Maryland's regulators understand, fortunately, the first lesson of the Ohio episode: that under no circumstances must they close an institution in the face of depositors' trying to withdraw their money. That can only compound the anxiety and suspicion that generates those long lines of people on the sidewalks. The Old Court Savings and Loan, the institution hit by last week's panic, has kept its offices open.

The second lesson of the Ohio runs, now confirmed in Maryland, is that the time has come to shut down all deposit insurance agencies but the federal government's. The privately insured S&Ls will have to join the federal system or go out of business. Only a few states allow these private systems; they fill no essential purpose.
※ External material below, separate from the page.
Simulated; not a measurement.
{"formula": "Sr2ZnMoO6", "space_group": "I4/m", "property": "point defect", "of": {"defect": "Mo on Zn's site"}, "method": {"name": "r²SCAN supercell at one k-point, searched from several starting structures in PBEsol, corrected for its size, and set against HSE06's band edges", "program": "VASP 6.6.1, with our DFT code for the band edges and the permittivity, and pydefect 0.10.1 for the correction"}, "notes": ["Charges from +4 to −2 were calculated, in a supercell of 60 atoms whose images lie 9.7 Å apart. There, at one mean-value k-point, away from Γ, VASP relaxed 27 defect structures with PBEsol, and then, with r²SCAN, the best at each charge that the defect held. A relaxation stops, often at its first step in the second functional, once it is predicted to gain under 4 meV more in the first or 8 meV in the second, and that gain is counted. One that runs out of steps may have up to 50 meV left. The size correction (after Kumagai and Oba) uses a static permittivity of 30 to 37 by axis.", "Where Mo has a partly filled d or f shell, its levels are less sure, since r²SCAN misplaces such a shell.", "Each charge's spin was chosen at a k-point that splits degenerate levels, and in PBEsol unless another came close there, so a higher one may be the true one. Only the nearest neighbours are listed, so longer bonds may be left out. In such a compound of Mo, HSE06's gap may be too wide as well as too narrow, and the levels' depths err with it. The edges' error also passes into the formation energies of charged states, and of those with a shallow or localised carrier.", "The remaining notes are on the crystal's structure and ground state.", "The gap in r²SCAN is typically 20 to 30% too narrow, by our tests."], "caution": "Some of these results are doubtful; see the notes after them.", "structure": {"cell": {"a": 5.562, "c": 8.019}, "sites": [["Sr", "4d", 0, 0.5, 0.25], ["Zn", "2a", 0, 0, 0], ["Mo", "2b", 0, 0, 0.5], ["O", "4e", 0, 0, 0.2607], ["O", "8h", 0.2189, 0.302, 0]], "relaxed_in": "r²SCAN", "starting_structure": "a measured one from the Crystallography Open Database"}, "values": {"host_band_gap_eV": 3.64, "stable_charges": [4, 3, 1, 0], "further_charges_may_be_stable": true, "transition_levels": [{"charges": "+4/+3", "above_valence_band_eV": null, "below_conduction_band_eV": null}, {"charges": "+3/+1", "above_valence_band_eV": null, "below_conduction_band_eV": null}, {"charges": "+1/0", "above_valence_band_eV": null, "below_conduction_band_eV": null}], "formation_energy_with_fermi_level_at_valence_band_top_eV": {"+4": -12.74, "+3": null, "+2": -6.05, "+1": -2.85, "0": null}, "formation_energy_with_fermi_level_in_mid_gap_eV": -5.46, "growth_for_these_energies": {"favours_the_defect": "most", "chemical_potentials_from_elements_at_0_K_eV": {"Mo": -0.81, "Zn": -0.02}, "in_equilibrium_with": ["solid ZnO from the Materials Project", "solid Sr₃MoO₆ (structure by analogy)", "solid SrMoO₄ from the Materials Project", "solid Sr₄Zn₅₁ from the Materials Project"]}, "opposite_growth": {"chemical_potentials_from_elements_at_0_K_eV": {"Mo": -7.28, "Zn": -2.17}, "in_equilibrium_with": ["O₂ gas at 1000 K and 1 bar", "solid ZnO from the Materials Project", "solid Sr₃MoO₆ (structure by analogy)", "solid SrMoO₄ from the Materials Project"], "adds_to_formation_energy_eV": 4.31}, "unpaired_electrons": {"+4": 0, "+3": 1, "+1": 3}}, "ground_state": {"method": "r²SCAN", "program": "our DFT code", "energy_above_hull_meV_per_atom": 3, "magnetic_order": "none"}, "notes_on_the_results": {"notes": ["Aligned by the mean electrostatic potential, HSE06's valence-band top lies 0.89 eV below r²SCAN's, and its conduction-band bottom 0.24 eV above r²SCAN's, whose gap is 2.52 eV with the supercell's settings. Unless it is said below, a deep level stays put while those edges move, so its depth changes by that edge's shift.", "The level (+1/0) isn't given: a further electron may well be held like the one before it, but this method can't show how deeply. It isn't known whether the defect can turn negative.", "At a charge of +4, it has 6 O at 1.92 Å, where Zn had 6 O at 2.08 Å. At a charge of +1, with three unpaired electrons and 59% of the atoms' spin on one Mo, it has 6 O at 2.01 Å, where Zn had 6 O at 2.08 Å. At a charge of +3 the defect has the localised electron. 59% of its orbital is on one Mo. The Mo's 6 bonds to O, of 1.92 Å, change by between −0.03 and +0.07 Å.", "These energies put the crystal 3 meV per atom above its competing phases of other formulas, which is within the functional's error, so it is taken as level with them, which narrows the chemical potentials' range or fixes them.", "The following capture's numbers are only for information, and aren't settled, since the energy of one of its two charges isn't. At a charge of +3 the defect can capture a hole from the valence-band top, which frees 3.15 eV. The atoms then move, by 1.7 amu^½ Å in mass-weighted distance, and give 1.20 eV to phonons, so the emission peaks at 1.94 eV. Of that relaxation, 0.77 eV is the correction for the cell's size, mostly for the ions' polarisation beyond it. The motion and its forces are only those within the cell. By the forces that set off that motion, the phonons' mean energy is 76 meV, and so the Huang–Rhys factor is 16. That makes the band 0.71 eV wide at half its height in the cold, and 0.75 eV at 300 K. The two states' parabolas cross 0.78 eV up, which is the classical barrier to capture without light. Any error in HSE06's gap passes into these energies.", "These further numbers aren't settled. States at a charge of 0 and −2 aren't counted, since this method can't put a further, loosely held electron on the same footing as the trapped first one. If they are counted, then by r²SCAN's own states, at +4, +3, +2, +1, 0, −1 and −2, without the trapped one, (+1/−2) lies 0.24 eV below the conduction-band bottom, and (+1/0) lies 0.02 eV inside the conduction band. A carrier in a wide orbital is counted from its band edge there, and moves with it from r²SCAN to HSE06. The energy of so spread an electron depends on the cell. At its one k-point, the perfect crystal's lowest empty level lies 0.19 eV above the conduction-band bottom.", "An electron traps itself beside it by 0.50 eV, and in the perfect crystal by 0.37 eV, so the defect hardly binds it, and the energy and levels at a charge of +3 aren't counted.", "These numbers aren't settled, and are only for information. With the Fermi level at the valence-band top, the formation energy came out at −9.60 eV at a charge of +3 and 0.77 eV or less at 0. A bound isn't a run's energy, but that of the next charge with a weakly bound carrier added. A localised carrier's energy is from an orbital of the distorted cell without it, and moves with its band edge from r²SCAN to HSE06. Counted from the valence-band top, the runs put the level (+4/+3) at 3.15 eV and the level (+3/+1) at 3.37 eV.", "O₂ is taken as no richer than at 1000 K and 1 bar, and all else is at 0 K. With the Fermi level less than 3.19 eV above the valence-band top its energy is below zero, so it would form until it had pushed the Fermi level back."], "on_the_method": {"known_error": "This sort of defect wasn't checked systematically, but donors' levels deeper than 0.1 eV were 0.4 eV from measured ones on average, and anion vacancies' 0.6 eV; formation energies were 0.5 eV off for Schottky and Frenkel pairs, nearly all in halides, and a like calculation of neutral oxygen vacancies was 0.8 eV off."}}, "run_times": {"this_property": ["Our DFT code, r²SCAN single point (10 atoms, 4×4×4 k-mesh): 12 s on 4 vCPUs (AMD EPYC 7R43).", "Our DFT code, HSE06 single point with band energies (10 atoms, 4×4×4 k-mesh, bands at 4 k-points): 35 s on 16 vCPUs (AMD EPYC).", "Our DFT code, r²SCAN single point with band energies (10 atoms, 6×6×6 k-mesh, bands at 4 k-points): 8 s on 4 vCPUs (AMD EPYC).", "Our DFT code, r²SCAN DFPT Γ-point phonons, permittivity and Born charges with their ground state (10 atoms, 5×5×5 k-mesh, further k-points of its own for the field's response): 21 s on 16 vCPUs (AMD EPYC).", "pydefect, finite-size charge corrections, 37 runs: 2 to 4 s each on 4 vCPUs (AMD EPYC), summing to 87 s.", "Its runs, timed or not, include those on the perfect crystal, and any on an element, but not those behind its hull of competing phases."]}}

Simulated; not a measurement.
{"formula": "Li2CaNpSe4", "space_group": "P2/m", "property": "altermagnetism and spin splitting", "method": {"name": "r²SCAN", "program": "dft", "known_error": "Its classing of a given order agreed with a second analysis for all 137 antiferromagnets in our tests, so it is as sure as the calculated order and structure."}, "notes": ["The values leave out spin–orbit coupling.", "The remaining notes are on the crystal's structure and ground state.", "A partly filled 5f shell has several states in r²SCAN, and a calculation can end in one that is up to 0.1 eV per atom above the lowest, with another gap and another ranking of the magnetic orders.", "The moments on neptunium are the spins alone, without the orbital moment, which opposes the spin and is usually as large or larger. The real moments on neptunium, and their order, may be quite different, or they may vanish.", "r²SCAN puts the filled 5f levels of neptunium too high and the empty ones too low, so the real gap may be much wider than r²SCAN's.", "With spin–orbit coupling a gap in r²SCAN is usually too narrow, so it needn't be nearer the real one than the gap without.", "r²SCAN can choose the wrong magnetic order, or give one to a crystal that really has none."], "values": {"is_altermagnet": false, "largest_spin_moment_within_a_sphere_μB": 3.06}, "structure": {"cell": {"a": 6.864, "b": 4.129, "c": 7.107, "beta": 109.56}, "sites": [["Li", "1a", 0, 0, 0], ["Li", "1f", 0, 0.5, 0.5], ["Ca", "1e", 0.5, 0.5, 0], ["Np", "1g", 0.5, 0, 0.5], ["Se", "2m", 0.2493, 0, 0.7375], ["Se", "2n", 0.2464, 0.5, 0.2581]], "relaxed_in": "r²SCAN", "starting_structure": "a calculated one from the Alexandria database"}, "ground_state": {"method": "r²SCAN", "program": "dft", "energy_above_hull_meV_per_atom": 14, "magnetic_order": "antiferromagnetic"}, "notes_on_the_results": {"notes": ["In the calculated order, spins are parallel out to 4.13 Å, and opposed in all of the Np–Np pairs at 6.86 Å and in all at 7.11 Å. The real crystal's pattern can be another.", "It isn't an altermagnet, since a translation takes one spin's atoms to the other's, which makes the two spins' bands the same at every k-point. None of the orders that were searched is one."]}}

They originated in attempts by some of the states to preserve small neighborhood S&Ls that could not meet the rigorous standards of the federal system. But some of the privately insured institutions have grown large, like Old Court. Because depositors consider private insurance to be riskier than a federal guarantee, the privately insured S&Ls -- if they are to grow -- have to offer higher interest than their federally insured competitors. That puts them under pressure to make investments that pay high returns, usually involving a commensurate degree of risk. At the time at which the run began, Old Court was paying its depositors rates that were as much as 3 percentage points higher than those being offered by most of the federally insured S&Ls in this area.

The troubles of Old Court are as much warning as Maryland or any other state ought to need. Private insurance under state law does not provide the degree of stability that financial institutions require. Just as Old Court is not the first S&L to fall into difficulties this year, neither will it be the last. The basic reason, running through all of these cases, is that in 1979 the country decided to fight inflation with tight monetary policy resulting in high and fluctuating interest rates. When mortgage rates jump up one-third, the value of a fixed-rate mortgage in an S&L's portfolio drops by one-third. That drop in the value of their assets has hurt even the most carefully managed S&Ls. There is no easy solution. But as an antidote to panic, federal insurance is a great help -- as well as the rigorous supervision and examination of each member S&L that go with it.